NYC Environmental Protection has set forth proposed amendments to prohibit new dry cleaning machines from operating in residential buildings. It has also asked existing dry cleaning operations to stop cleaning with PERC or move to non-residential buildings by 2020.

California has already banned the chemical entirely. Still, it is the only state to have done so, and the severity of the issue does not seem to measure up to general awareness in an otherwise eco-friendly focused world.

“I think it would be different if it was an issue that was brought up as much as recycling or organic food,” says Kirsten Bode, a New Yorker living in Greenpoint. “Because clothes is dry and you don’t feel the chemicals going into your body, you don’t really think about it.

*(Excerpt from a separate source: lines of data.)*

Simulation summary

- non-crystalline In–Ga–Zn oxide with [In]:[Ga]:[Zn] = 2:1:2, In atom (neighbours O at 2.14, 2.15, 2.17, 2.24 and 2.27 Å; nearest metal Zn at 3.13 Å; 4.27 Å from the defect) at interstitial H (charge 0; as H on metal; nearest metals Zn at 1.7 Å, Ga at 3.0 Å, Zn at 3.4 Å, In at 3.4 Å and In at 3.5 Å): HSE06 on r²SCAN geometries (remark: a learned potential made the glass; the structure isn't a minimum in HSE06; this method's Ga and In couplings were 30 to 70% too small in two measured radicals; the isotropic part lacks core polarization; this form is never the stable one in HSE06) isotropic part of the ¹¹⁵In hyperfine tensor -17.9 MHz, A_min(¹¹⁵In) (hyperfine principal value of smallest magnitude) -15.4 MHz, ¹¹⁵In HFCC (intermediate-magnitude principal component) -19.0 MHz, principal hyperfine parameter Aii of ¹¹⁵In (largest in magnitude) -19.5 MHz
- amorphous InGaZnO4 with a low mass density of 4.75 g cm⁻³, In atom (neighbours O at 2.09, 2.10, 2.14, 2.21 and 2.22 Å; nearest metal Ga at 2.99 Å; 3.76 Å from the defect) at an O vacancy holding one H (charge 0; as H on metal; the missing O was bonded to 1 In, 1 Ga and 1 Zn; nearest metals In at 1.7 Å, Zn at 2.2 Å, Zn at 3.2 Å, In at 3.4 Å and Ga at 3.4 Å): LAK on r²SCAN geometries (remark: not checked against measurements; a learned potential made the glass; the isotropic part lacks core polarization; this form is never the stable one in HSE06) isotropic part of the ¹¹⁵In hyperfine tensor 106 MHz, A_min(¹¹⁵In) (hyperfine principal value of smallest magnitude) 103 MHz, ¹¹⁵In HFCC (intermediate-magnitude principal component) 104 MHz, principal hyperfine parameter Aii of ¹¹⁵In (largest in magnitude) 112 MHz
- non-crystalline In–Ga–Zn oxide with [In]:[Ga]:[Zn] = 3:2:1, In atom (neighbours O at 2.03, 2.11, 2.21 and 2.62 Å; nearest metal Ga at 3.37 Å; 1.85 Å from the defect) with the most spin in its sphere at an O vacancy (charge +1; the missing O was bonded to 2 In and 1 Ga; nearest metals In at 1.8 Å, In at 2.1 Å, Ga at 2.3 Å, In at 3.0 Å and Ga at 3.4 Å): r²SCAN (remark: not checked against measurements; a learned potential made the glass; it may ionize in a larger cell; this method's Ga and In couplings were 30 to 70% too small in two measured radicals; the isotropic part lacks core polarization; this form is never the stable one in HSE06) isotropic part of the ¹¹⁵In hyperfine tensor 4391 MHz, A_min(¹¹⁵In) (hyperfine principal value of smallest magnitude) 4304 MHz, ¹¹⁵In HFCC (intermediate-magnitude principal component) 4308 MHz, principal hyperfine parameter Aii of ¹¹⁵In (largest in magnitude) 4560 MHz
- non-crystalline In–Ga–Zn oxide with [In]:[Ga]:[Zn] = 1:2:1, In atom (neighbours O at 2.08, 2.08, 2.09, 2.16 and 2.27 Å; nearest metal Zn at 2.96 Å; 4.05 Å from the defect) at interstitial H (charge 0; as H on metal; nearest metals Zn at 1.8 Å, Ga at 2.5 Å, Ga at 2.9 Å, Ga at 3.0 Å and Ga at 3.1 Å): HSE06 on r²SCAN geometries (remark: a learned potential made the glass; this method's Ga and In couplings were 30 to 70% too small in two measured radicals; the isotropic part lacks core polarization; this form is never the stable one in HSE06) isotropic part of the ¹¹⁵In hyperfine tensor -16.9 MHz, A_min(¹¹⁵In) (hyperfine principal value of smallest magnitude) -16.5 MHz, ¹¹⁵In HFCC (intermediate-magnitude principal component) -16.9 MHz, principal hyperfine parameter Aii of ¹¹⁵In (largest in magnitude) -17.4 MHz
- non-crystalline In–Ga–Zn oxide with [In]:[Ga]:[Zn] = 5:1:6, In atom (neighbours O at 2.01, 2.06, 2.19, 2.20 and 2.40 Å; nearest metal In at 3.17 Å; 3.94 Å from the defect) at an O vacancy holding two H (charge +1; as one H on metal and a hydroxyl; the missing O was bonded to 2 In and 1 Ga; nearest metals Ga at 1.9 Å, In at 2.4 Å, In at 2.5 Å, Zn at 3.2 Å and Zn at 3.7 Å): HSE06 on r²SCAN geometries (remark: not checked against measurements; a learned potential made the glass; this method's Ga and In couplings were 30 to 70% too small in two measured radicals; the isotropic part lacks core polarization; this form is never the stable one in HSE06) isotropic part of the ¹¹⁵In hyperfine tensor 77.5 MHz, A_min(¹¹⁵In) (hyperfine principal value of smallest magnitude) 75.3 MHz, ¹¹⁵In HFCC (intermediate-magnitude principal component) 75.9 MHz, principal hyperfine parameter Aii of ¹¹⁵In (largest in magnitude) 81.2 MHz
- amorphous oxide of In and Ga in the atomic ratio 1:2, In atom (neighbours O at 2.08, 2.09, 2.23, 2.28, 2.30 and 2.38 Å; nearest metal In at 3.03 Å; 4.56 Å from the defect) at an O vacancy (charge +1; the missing O was bonded to 2 In and 1 Ga; nearest metals Ga at 1.9 Å, In at 2.7 Å, Ga at 3.0 Å, Ga at 3.2 Å and In at 3.2 Å): HSE06 on r²SCAN geometries (remark: not checked against measurements; a learned potential made the glass; it may ionize in a larger cell; this method's Ga and In couplings were 30 to 70% too small in two measured radicals; the isotropic part lacks core polarization; this form is never the stable one in HSE06) isotropic part of the ¹¹⁵In hyperfine tensor 75.5 MHz, A_min(¹¹⁵In) (hyperfine principal value of smallest magnitude) 74.7 MHz, ¹¹⁵In HFCC (intermediate-magnitude principal component) 75.0 MHz, principal hyperfine parameter Aii of ¹¹⁵In (largest in magnitude) 76.7 MHz
- amorphous In-Ga oxide (In:Ga = 1:1), In atom (neighbours O at 2.14, 2.15, 2.16, 2.18, 2.18 and 2.23 Å; nearest metal Ga at 3.04 Å; 4.71 Å from the defect) at an O vacancy (charge +1; the missing O was bonded to 2 In and 1 Ga; nearest metals Ga at 1.7 Å, In at 1.9 Å, In at 2.7 Å, Ga at 3.1 Å and Ga at 3.3 Å): r²SCAN (remark: not checked against measurements; a learned potential made the glass; this method's Ga and In couplings were 30 to 70% too small in two measured radicals; the isotropic part lacks core polarization; this form is never the stable one in HSE06) isotropic part of the ¹¹⁵In hyperfine tensor 56.1 MHz, A_min(¹¹⁵In) (hyperfine principal value of smallest magnitude) 53.2 MHz, ¹¹⁵In HFCC (intermediate-magnitude principal component) 53.4 MHz, principal hyperfine parameter Aii of ¹¹⁵In (largest in magnitude) 61.7 MHz
- amorphous oxide of In and Zn in the atomic ratio 1:3, In atom (neighbours O at 2.12, 2.12, 2.13, 2.16 and 2.30 Å; nearest metal Zn at 2.86 Å; 4.74 Å from the defect) at an O vacancy (charge +1; the missing O was bonded to 2 In and 2 Zn; nearest metals Zn at 1.8 Å, Zn at 2.3 Å, In at 2.4 Å, In at 2.6 Å and Zn at 2.8 Å): r²SCAN (remark: not checked against measurements; a learned potential made the glass; it may ionize in a larger cell; this method's Ga and In couplings were 30 to 70% too small in two measured radicals; the isotropic part lacks core polarization; this form is never the stable one in HSE06) isotropic part of the ¹¹⁵In hyperfine tensor 200 MHz, A_min(¹¹⁵In) (hyperfine principal value of smallest magnitude) 198 MHz, ¹¹⁵In HFCC (intermediate-magnitude principal component) 199 MHz, principal hyperfine parameter Aii of ¹¹⁵In (largest in magnitude) 203 MHz
- amorphous In-Ga-Zn oxide (In:Ga:Zn = 1:4:1), In atom (neighbours O at 2.03, 2.05, 2.08, 2.34 and 2.42 Å; nearest metal Ga at 3.02 Å; 4.96 Å from the defect) at an O vacancy (charge +1; the missing O was bonded to 1 Ga and 2 Zn; nearest metals Ga at 1.8 Å, Zn at 2.0 Å, Zn at 2.3 Å, Ga at 3.2 Å and Ga at 3.5 Å): LAK on r²SCAN geometries (remark: not checked against measurements; a learned potential made the glass; the isotropic part lacks core polarization; this form is never the stable one in HSE06) isotropic part of the ¹¹⁵In hyperfine tensor 147 MHz, A_min(¹¹⁵In) (hyperfine principal value of smallest magnitude) 144 MHz, ¹¹⁵In HFCC (intermediate-magnitude principal component) 144 MHz, principal hyperfine parameter Aii of ¹¹⁵In (largest in magnitude) 154 MHz
- amorphous In-Ga-Zn oxide (In:Ga:Zn = 3:1:1), In atom (neighbours O at 2.06, 2.10, 2.11, 2.12 and 2.24 Å; nearest metal In at 3.19 Å; 2.28 Å from the defect) at an O vacancy (charge +1; the missing O was bonded to 4 In; nearest metals In at 2.2 Å, In at 2.2 Å, In at 2.3 Å, In at 2.3 Å and Ga at 3.8 Å): HSE06 on r²SCAN geometries (remark: not checked against measurements; a learned potential made the glass; it may ionize in a larger cell; this method's Ga and In couplings were 30 to 70% too small in two measured radicals; the isotropic part lacks core polarization; this form is never the stable one in HSE06) isotropic part of the ¹¹⁵In hyperfine tensor 79.8 MHz, A_min(¹¹⁵In) (hyperfine principal value of smallest magnitude) 75.5 MHz, ¹¹⁵In HFCC (intermediate-magnitude principal component) 76.5 MHz, principal hyperfine parameter Aii of ¹¹⁵In (largest in magnitude) 87.4 MHz
- amorphous In-Zn oxide (In:Zn = 1:2), In atom (neighbours O at 2.10, 2.16, 2.20 and 2.37 Å; nearest metal Zn at 2.94 Å; 1.84 Å from the defect) with the most spin in its sphere at an O vacancy (charge +1; the missing O was bonded to 2 In and 2 Zn; nearest metals In at 1.8 Å, Zn at 2.0 Å, In at 2.6 Å, Zn at 3.0 Å and Zn at 3.0 Å): LAK on r²SCAN geometries (remark: not checked against measurements; a learned potential made the glass; the isotropic part lacks core polarization; this form is never the stable one in HSE06) isotropic part of the ¹¹⁵In hyperfine tensor 2796 MHz, A_min(¹¹⁵In) (hyperfine principal value of smallest magnitude) 2704 MHz, ¹¹⁵In HFCC (intermediate-magnitude principal component) 2711 MHz, principal hyperfine parameter Aii of ¹¹⁵In (largest in magnitude) 2974 MHz
- non-crystalline In–Ga–Zn oxide with [In]:[Ga]:[Zn] = 2:1:1, In atom (neighbours O at 2.07, 2.11, 2.15 and 2.22 Å; nearest metal In at 3.12 Å; 2.15 Å from the defect) with the most spin in its sphere at an O vacancy (charge +1; the missing O was bonded to 2 In and 2 Zn; nearest metals In at 2.1 Å, Zn at 2.2 Å, In at 2.3 Å, Zn at 2.5 Å and Zn at 3.5 Å): LAK on r²SCAN geometries (remark: not checked against measurements; a learned potential made the glass; it may ionize in a larger cell; the isotropic part lacks core polarization; this form is never the stable one in HSE06) isotropic part of the ¹¹⁵In hyperfine tensor 1756 MHz, A_min(¹¹⁵In) (hyperfine principal value of smallest magnitude) 1706 MHz, ¹¹⁵In HFCC (intermediate-magnitude principal component) 1709 MHz, principal hyperfine parameter Aii of ¹¹⁵In (largest in magnitude) 1853 MHz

What has often challenged green products and businesses is that they are sometimes seen as luxuries. Green friendly goods and services have the reputation of being more expensive. The Eco-Friendly Laundry Company charges $1.30 per pound: a very standard New York price. In fact, the eco-friendly laundry cleaner Clean Green on Nassau Avenue in Greenpoint charges only $1 per pound, cheaper then its non-green competitor down the street which charges $1.28 per pound.

Yet green laundry cleaning is far from being standardized. Even for someone like Holley Witchy, a local Brooklynite who tries to consume only organic products, green laundry isn’t a natural choice. “I’m very environmentally aware but convenience outweighs it,” Witchy says.

The general lack of concern for green laundry could perhaps explain why most laundry cleaners still use chemicals – and why even those who claim to be green cannot always be trusted by their label. “There’s no law around it,” says Cristodoulou,  “You can say whatever you want. Almost every other industry isn’t regulated.”

Although an increasing number of laundry cleaners put up green stickers on their front door, water waste, the use of plastic bags and excessively high or low water temperatures are still a relevant issue for many of them.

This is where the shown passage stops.